In some embodiments, the first value is pre-defined or pre-configured. In some embodiments, a unit of the first value comprises millisecond, microsecond, or nanosecond. In some embodiments, the first value is equal to or less than 1 millisecond, 1 microsecond, or 1 nanosecond. In some embodiments, the parameter comprises a first FL delay corresponding to a first reference time. In some embodiments, the parameter is received by the UE in a first slot, the first reference time comprises a first slot boundary. In some embodiments, the parameter comprises a second FL delay corresponding to a second reference time. In some embodiments, the parameter is received by the UE in the first slot, and the second reference time comprises a second slot boundary. In some embodiments, the second slot is a number of slots after the first slot. In some embodiments, the number of slots is pre-defined or configured by the base station. In some embodiments, the number of slots is configured in a system information and/or a UE-specific RRC configuration.

In some embodiments, the parameter is received by the UE within a first frame, and the first reference time comprises the first frame boundary. In some embodiments, the parameter comprises a second FL delay corresponding to a second reference time. In some embodiments, the parameter is received by the UE within a first frame, and the second reference time comprises a second frame boundary. In some embodiments, the second frame is a number of frames after the first frames. In some embodiments, the number of frames is pre-defined or configured by the base station. In some embodiments, the number of frames is configured in a system information and/or a UE-specific RRC configuration. In some embodiments, the parameter is transmitted in a PDSCH transmission.

FIG. 4 illustrates a communication system including a base station (BS) and a UE according to another embodiment of the present disclosure. Optionally, the communication system may include more than one base station, and each of the base stations may connect to one or more UEs.

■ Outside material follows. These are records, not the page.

Relaxed surfaces of HfZr2MnV2Ge3 (Pmmn)

Miller indices refer to the conventional cell with roughly a = 3.7 Å, b = 11.4 Å, c = 7.2 Å. A slab's termination, or an adsorbate's site, needn't be the most stable one. Unless it was free, the lattice is the bulk crystal's, which may come from another functional.

A (001) slab (12 Ge, 4 Hf, 4 Mn, 8 V and 8 Zr atoms, net moment 1 μB), relaxed in r2SCAN:
36
Lattice="3.7103 0 0 0 11.4036 0 0 0 27.4333" pbc="T T F"
Zr 0.928 6.648 7.738
Zr 0.928 10.458 7.738
Hf 0.928 2.851 7.814
Ge 2.783 0.977 8.142
Ge 2.783 4.725 8.142
Ge 2.783 8.553 8.265
V 2.783 6.581 10.047
V 2.783 10.525 10.047
V 0.928 0.962 10.088
Mn 2.783 2.851 10.133
V 0.928 4.74 10.088
Mn 0.928 8.553 10.149
Ge 0.928 2.851 11.948
Ge 0.928 6.645 11.901
Ge 0.928 10.46 11.901
Zr 2.783 0.952 12.709
Zr 2.783 4.75 12.709
Hf 2.783 8.553 12.653
Zr 0.928 6.654 14.725
Zr 0.928 10.452 14.725
Hf 0.928 2.851 14.78
Ge 2.783 0.943 15.532
Ge 2.783 4.758 15.532
Ge 2.783 8.553 15.485
Mn 2.783 2.851 17.284
V 2.783 6.664 17.345
Mn 0.928 8.553 17.3
V 2.783 10.441 17.345
V 0.928 0.879 17.387
V 0.928 4.823 17.387
Ge 0.928 2.851 19.168
Ge 0.928 6.678 19.292
Ge 0.928 10.427 19.292
Hf 2.783 8.553 19.619
Zr 2.783 0.946 19.696
Zr 2.783 4.756 19.696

In this disclosure, there is no limit. As an example, the base station illustrated in FIG. 1A may be a moving base station, e.g., spaceborne vehicle (satellite) or airborne vehicle (drone). The UE can transmit transmissions to the base station and the UE can also receive the transmission from the base station. Optionally, not shown in FIG. 4, the moving base station can also serve as a relay which relays the received transmission from the UE to a ground base station or vice versa.

Spaceborne platform includes satellite, and the satellite includes LEO satellite, MEO satellite and GEO satellite. While the satellite is moving, the LEO and MEO satellite is moving with regards to a given location on earth. However, for GEO satellite, the GEO satellite is relatively static with regards to a given location on earth. A moving base station or satellite, e.g., in particular for LEO satellite or drone, communicates with a user equipment (UE) on the ground. Due to long distance between the UE and the base station on satellite, the beamformed transmission is needed to extend the coverage.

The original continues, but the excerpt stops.